A training programme designed to tackle a skills shortage in the classic vehicle industry has marked a successful first year.
 
The first ever apprentices and students to join the two-year programme, which is delivered in the UK by Banbury and Bicester College and Activate Enterprise, marked the milestone with a visit to Bicester Heritage on Tuesday (1 September).
 
The students – a mixture of apprentices and full-time learners – enjoyed a tour of the site which plays host to businesses specialising in the restoration, storage and enjoyment of vintage and classic cars, motorbikes and aeroplanes.
 
 
The training scheme, which is backed by the Federation of British Historic Vehicle Clubs (FBHVC), launched in September 2014 in response to an identified skills shortage within the historic vehicle industry.
 
A survey of 104 businesses by FBHVC discovered a need for at least 1,000 apprentices over the next five years, to replace an ageing workforce.
 
Brian Pallett, operations manager at Bicester Heritage said: “Because we were involved in helping to devise the framework for the apprenticeship scheme, in partnership with the FBHVC and the Institute of the Motor Industry, we were really pleased to welcome the students to our grounds and give them a tour of our facilities.
 
“Young apprentices will be the life blood of our industry and ensure its future.  We value the relationship that we have with Banbury and Bicester College and Activate Enterprise, so were pleased to help foster associations between them and all the specialist businesses based at Bicester Heritage.”
 
 
John Kelly, head of learning for engineering and motor vehicle at Banbury and Bicester College, said: “We are very thankful to Bicester Heritage.
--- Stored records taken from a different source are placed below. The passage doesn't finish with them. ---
Relaxed structures from a DFT study of GaMe3 adsorbed on bare Rh(111)

They can include metastable forms and reference structures, such as a clean host or a free molecule. Learned potentials proposed many of the starting structures, and made any amorphous part.

A slab (C3GaH9Rh64), relaxed in r2SCAN+rVV10 with the first 32 atoms held:
77
Lattice="10.7142 0 0 -5.3571 9.2788 0 0 0 27" pbc="T T F"
Rh 0 1.546 5
Rh 2.679 1.546 5
Rh 5.357 1.546 5
Rh 8.036 1.546 5
Rh -1.339 3.866 5
Rh 1.339 3.866 5
Rh 4.018 3.866 5
Rh 6.696 3.866 5
Rh -2.679 6.186 5
Rh 0 6.186 5
Rh 2.679 6.186 5
Rh 5.357 6.186 5
Rh -4.018 8.506 5
Rh -1.339 8.506 5
Rh 1.339 8.506 5
Rh 4.018 8.506 5
Rh 1.339 0.773 7.187
Rh 4.018 0.773 7.187
Rh 6.696 0.773 7.187
Rh 9.375 0.773 7.187
Rh 0 3.093 7.187
Rh 2.679 3.093 7.187
Rh 5.357 3.093 7.187
Rh 8.036 3.093 7.187
Rh -1.339 5.413 7.187
Rh 1.339 5.413 7.187
Rh 4.018 5.413 7.187
Rh 6.696 5.413 7.187
Rh -2.679 7.732 7.187
Rh 0 7.732 7.187
Rh 2.679 7.732 7.187
Rh 5.357 7.732 7.187
Rh 1.33 2.333 9.332
Rh 4.013 2.323 9.327
Rh 6.7 2.332 9.335
Rh 9.372 2.32 9.322
Rh 2.666 4.645 9.331
Rh 5.365 4.643 9.33
Rh -4.017 6.957 9.336
Rh 1.329 6.958 9.338
Rh 4.014 6.962 9.335
Rh -2.675 9.27 9.334
Rh -0.007 9.274 9.336
Rh 0.008 0.001 9.36
Rh 8.023 0.001 9.36
Rh -2.674 4.664 9.359
Rh -0.009 4.665 9.359
Rh -1.343 6.948 9.368
Rh -0.009 1.561 11.482
Rh 2.669 1.58 11.477
Rh 5.348 1.583 11.483
Rh 8.029 1.559 11.486
Rh -1.341 3.845 11.481
Rh 1.343 3.874 11.504
Rh 4.012 3.866 11.482
Rh 6.683 3.873 11.498
Rh 2.703 6.164 11.475
Rh 5.319 6.17 11.473
Rh -4.05 8.523 11.546
Rh 1.351 8.515 11.538
Rh 4.008 8.521 11.485
Rh -1.353 8.572 11.458
Rh -2.733 6.245 11.703
Rh 0.036 6.239 11.688
C -3.365 7.347 13.396
C 0.647 7.355 13.384
H -4.014 8.315 13.368
H 1.298 8.321 13.361
Ga -1.354 5.114 13.477
H 1.285 6.696 13.982
H 6.705 6.691 13.99
H -2.517 7.684 13.999
H -0.207 7.69 13.978
C -1.342 5.146 15.423
H -2.212 4.603 15.796
H -0.439 4.656 15.788
H -1.369 6.168 15.802

A slab (C3GaH9Rh64), relaxed in r2SCAN+rVV10 with the first 32 atoms held:
77
Lattice="10.7142 0 0 -5.3571 9.2788 0 0 0 27" pbc="T T F"
Rh 0 1.546 5
Rh 2.679 1.546 5
Rh 5.357 1.546 5
Rh 8.036 1.546 5
Rh -1.339 3.866 5
Rh 1.339 3.866 5
Rh 4.018 3.866 5
Rh 6.696 3.866 5
Rh -2.679 6.186 5
Relaxed point defects in TiSc3C2 (R-3m)

Each is one defect in a periodic cell, named by the atoms that it adds and removes. Nearby atoms may have rearranged, and its site needn't be the most stable one. Unless it was free, the lattice is the bulk crystal's, which may come from another functional.

O in place of one C atom (C31OSc48Ti16), relaxed in r2SCAN:
96
Lattice="6.5438 -3.7781 10.6615 -6.5438 -3.7781 10.6615 0 -7.5561 -10.6615" pbc="T T T"
C -1.533 -8.438 -8.06
C 1.533 -8.438 -8.06
C 0 -5.787 -8.06
Ti 0 -7.555 -6.958
C 0 -3.778 -5.331
Sc -1.736 -8.559 -3.962
Sc 1.736 -8.559 -3.962
Sc 0 -5.549 -3.971
Sc 0 -9.573 -1.356
Sc -3.341 -9.478 -1.394
Sc 3.341 -9.478 -1.394
Sc -1.737 -6.554 -1.362
Sc 1.737 -6.554 -1.362
Sc 0 -3.709 -1.405
C -3.272 -5.667 0
C 3.272 -5.667 0
C 0 0 0
Ti -5.109 -10.505 1.302
Ti 5.109 -10.505 1.302
Ti 0 -1.655 1.301
Sc -1.577 -10.378 1.414
Sc 1.577 -10.378 1.414
Sc -3.237 -7.485 1.398
Sc 3.237 -7.485 1.398
Sc -1.679 -4.792 1.397
Sc 1.679 -4.792 1.397
Ti 0 -7.566 1.615
C -1.639 -12.237 2.612
C 1.639 -12.237 2.612
C 0 -9.344 2.7
C -1.53 -6.677 2.726
C 1.53 -6.677 2.726
C -4.889 -6.643 2.666
C 4.889 -6.643 2.666
C -3.239 -3.776 2.663
C 3.239 -3.776 2.663
Sc -3.311 -11.404 3.93
Sc 3.311 -11.404 3.93
Sc 0 -11.256 3.923
Sc -4.988 -8.498 3.934
Sc 4.988 -8.498 3.934
Sc -3.211 -5.702 3.925
Sc 3.211 -5.702 3.925
Sc -1.679 -2.765 3.931
Sc 1.679 -2.765 3.931
Ti -1.433 -8.395 4.021
Ti 1.433 -8.395 4.021
Ti 0 -5.908 4.025
C 0 -7.556 5.331
C -3.272 -1.889 5.331
C 3.272 -1.889 5.331
Ti 0 -9.205 6.636
Ti -1.433 -6.718 6.641
Ti 1.433 -6.718 6.641
Sc -1.679 -12.347 6.73
Sc 1.679 -12.347 6.73
Sc -3.211 -9.41 6.736
Sc 3.211 -9.41 6.736
Sc -4.988 -6.615 6.727
Sc 4.988 -6.615 6.727
Sc 0 -3.856 6.738
Sc -3.311 -3.708 6.732
Sc 3.311 -3.708 6.732
C -1.53 -8.435 7.935
C 1.53 -8.435 7.935
C -3.239 -11.337 7.999
C 3.239 -11.337 7.999
C -4.889 -8.47 7.996
C 4.889 -8.47 7.996
C 0 -5.769 7.961
C -1.639 -2.875 8.049
C 1.639 -2.875 8.049
Ti 0 -7.546 9.046
Sc -1.577 -4.734 9.247
Sc 1.577 -4.734 9.247
Sc -1.679 -10.32 9.264
Sc 1.679 -10.32 9.264
Sc -3.237 -7.627 9.264
Sc 3.237 -7.627 9.264
Ti 0 -13.457 9.361
Ti -5.109 -4.607 9.359
Ti 5.109 -4.607 9.359
O 0 -3.778 10.662
Sc -1.737 -8.558 12.024
Sc 1.737 -8.558 12.024
Sc 0 -5.539 12.018
Sc 0 -11.404 12.067
Sc -3.341 -5.635 12.055
Sc 3.341 -5.635 12.055
Sc 0 -9.564 14.633
Sc -1.736 -6.553 14.624
Sc 1.736 -6.553 14.624
Ti 0 -7.557 17.619
C 0 -9.325 18.721
C -1.533 -6.675 18.722
C 1.533 -6.675 18.722

Mo 8.271 7.074 14.597
Mo 5.655 7.814 14.709
Mo 3.05 8.551 14.809
Mo 0.426 9.292 14.914
Mo 7.253 10.035 15.015
Mo 4.636 10.77 15.112
Mo 2.02 11.506 15.216
Mo -0.612 12.243 15.324
Mo 6.207 12.977 15.427
Mo 3.574 13.706 15.532
Mo 0.942 14.432 15.639
Mo 10.905 -0.59 15.746
Mo 8.276 0.115 15.869
Mo 5.644 0.841 15.976
Mo 3.01 1.57 16.08
Mo 9.829 2.304 16.184
Mo 7.197 3.041 16.292
Mo 4.581 3.777 16.395
Mo 1.964 4.512 16.492
Mo 8.792 5.255 16.593
Mo 6.167 5.996 16.698
Mo 3.562 6.733 16.799
Mo 0.946 7.473 16.91
Mo 7.778 8.215 17.012
Mo 5.166 8.954 17.118
Mo 2.552 9.687 17.216
Mo -0.068 10.426 17.322
Mo 6.751 11.166 17.432
Mo 4.125 11.898 17.541
Mo 1.499 12.632 17.651
Mo -1.133 13.367 17.761
Mo 5.672 14.095 17.867
Mo 3.038 14.824 17.987
Mo 3.555 -0.201 18.109
Mo 10.363 0.521 18.205
Mo 7.723 1.258 18.311
Mo 5.085 1.985 18.415
Mo 2.47 2.709 18.493
Mo 9.292 3.454 18.576
Mo 6.658 4.2 18.694
Mo 4.072 4.943 18.798
Mo 1.457 5.682 18.88
Mo 8.272 6.423 18.978
Mo 5.669 7.157 19.099
Mo 3.079 7.909 19.22
Mo 0.465 8.648 19.302
Mo 7.3 9.394 19.413
Mo 4.664 10.116 19.53
Mo 2.044 10.839 19.633
Mo -0.573 11.568 19.719
Mo 6.236 12.326 19.836
Mo 3.594 13.049 19.968
Mo 0.971 13.79 20.1
Mo 7.761 14.521 20.197
Mo 8.251 -0.498 20.336
Mo 5.608 0.207 20.475
Mo 2.974 0.923 20.584
Mo 9.812 1.66 20.634
Mo 7.148 2.413 20.696
Mo 4.535 3.143 20.783
Mo 1.91 3.863 20.819
Mo 8.74 4.591 20.889
Mo 6.075 5.457 21.167
Mo 3.51 6.159 21.211
Mo 0.902 6.875 21.242
Mo 7.842 7.642 21.331
Mo 5.324 8.366 21.55
Mo 2.581 8.954 21.687
Mo 0.005 9.701 21.785
Mo 6.885 10.549 21.868
Mo 4.21 11.177 21.881
Mo 1.6 11.863 22.002
Mo 8.444 12.688 22.05
Mo 5.687 13.566 22.222
Mo 2.976 14.255 22.514
Mo 3.409 -0.831 22.677
Mo 10.316 -0.107 22.849
Mo 7.765 0.732 22.815
C 6.252 6.948 22.892
Mo 4.956 1.313 22.986
Mo 2.37 2.184 22.97
Mo 9.23 2.903 22.969
Mo 6.522 3.49 23.049
Mo 3.951 4.332 23.033
Mo 1.332 5.118 23.04
C 2.486 7.028 22.969
Mo 8.096 5.743 23.102
Mo 4.164 8.149 23.862
C 6.215 -0.104 24.081
Mo 7.408 8.317 24.138
Mo 1.069 8.049 24.181
Mo 2.539 10.292 24.21
Mo 5.735 10.394 24.21
Mo 8.912 10.479 24.204
Mo 4.054 12.446 24.169
Mo 7.186 12.747 24.223
Mo 0.955 12.706 24.262
Mo 5.997 5.832 24.847
Mo 2.942 5.858 25.031
Mo 7.982 -0.911 25.051
Mo 9.308 5.828 25.193
Mo 9.452 1.35 25.34
Mo 1.524 3.519 25.28
Mo 4.659 3.515 25.316
Mo 7.83 3.609 25.297
Mo 3.122 1.277 25.394
Mo 4.798 -0.788 25.482
Mo 6.329 1.477 25.477
C 4.468 7.178 25.617
Mo 10.964 -0.812 25.737
Mo 2.79 12.655 26.322
Mo 5.926 12.675 26.344
Mo 9.069 12.689 26.34
Mo 1.179 10.456 26.459
Mo 4.338 10.469 26.459
Mo 7.484 10.492 26.451
Mo 5.95 8.273 26.628
Mo 2.851 8.285 26.663
Mo 9.107 8.333 26.69
Mo 7.604 6.109 27.127
Mo 1.368 6.075 27.175
Mo 4.512 5.932 27.274
Mo 2.993 3.782 27.446
Mo 9.307 3.815 27.448
Mo 6.165 3.83 27.451
Mo 4.583 1.575 27.692
Mo 7.756 1.586 27.675
Mo 10.878 1.609 27.702
Mo 2.971 -0.555 28.003
Mo 6.139 -0.561 27.95
Mo 9.264 -0.548 27.966
Mo 1.301 13 28.394
Mo 4.444 12.987 28.405
Mo 7.595 13 28.414
Mo 2.849 10.73 28.679
Mo 5.999 10.74 28.689
Mo 9.15 10.76 28.686
Mo 1.296 8.574 28.968
Mo 4.453 8.561 28.967
Mo 7.601 8.588 28.957
Mo 2.913 6.363 29.33
Mo 6.081 6.371 29.322
Mo 9.213 6.37 29.31
Mo 7.688 4.139 29.616
Mo 10.838 4.137 29.63
Mo 4.535 4.102 29.656
Mo 2.96 1.921 29.926
Mo 6.117 1.921 29.914
Mo 9.264 1.924 29.92
Mo 4.521 -0.261 30.233
Mo 7.669 -0.261 30.225
Mo 10.816 -0.257 30.236
Mo 2.905 13.292 30.568
Mo 6.048 13.303 30.574
Mo 9.204 13.301 30.568
Mo 1.301 11.088 30.88
Mo 4.449 11.083 30.883
Mo 7.6 11.095 30.873
Mo 2.887 8.88 31.192
Mo 6.035 8.883 31.193
Mo 9.188 8.884 31.186
Mo 1.34 6.67 31.496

The visit meant that our first year apprentices and students were able to see first-hand how their recently-acquired skills can translate into employment and future careers.
 
“Some of the vehicles we saw were extremely rare and significant in automotive history, so to get a chance to view them and chat to the experts restoring them was invaluable.  It was an opportunity for our students to talk to professionals who are as enthusiastic about classic vehicles as they are.
 
“After successfully completing our first year of the apprenticeship scheme, plus our full time classic vehicle restoration diploma programme, we are looking forward to welcoming next year’s intake over the coming weeks.”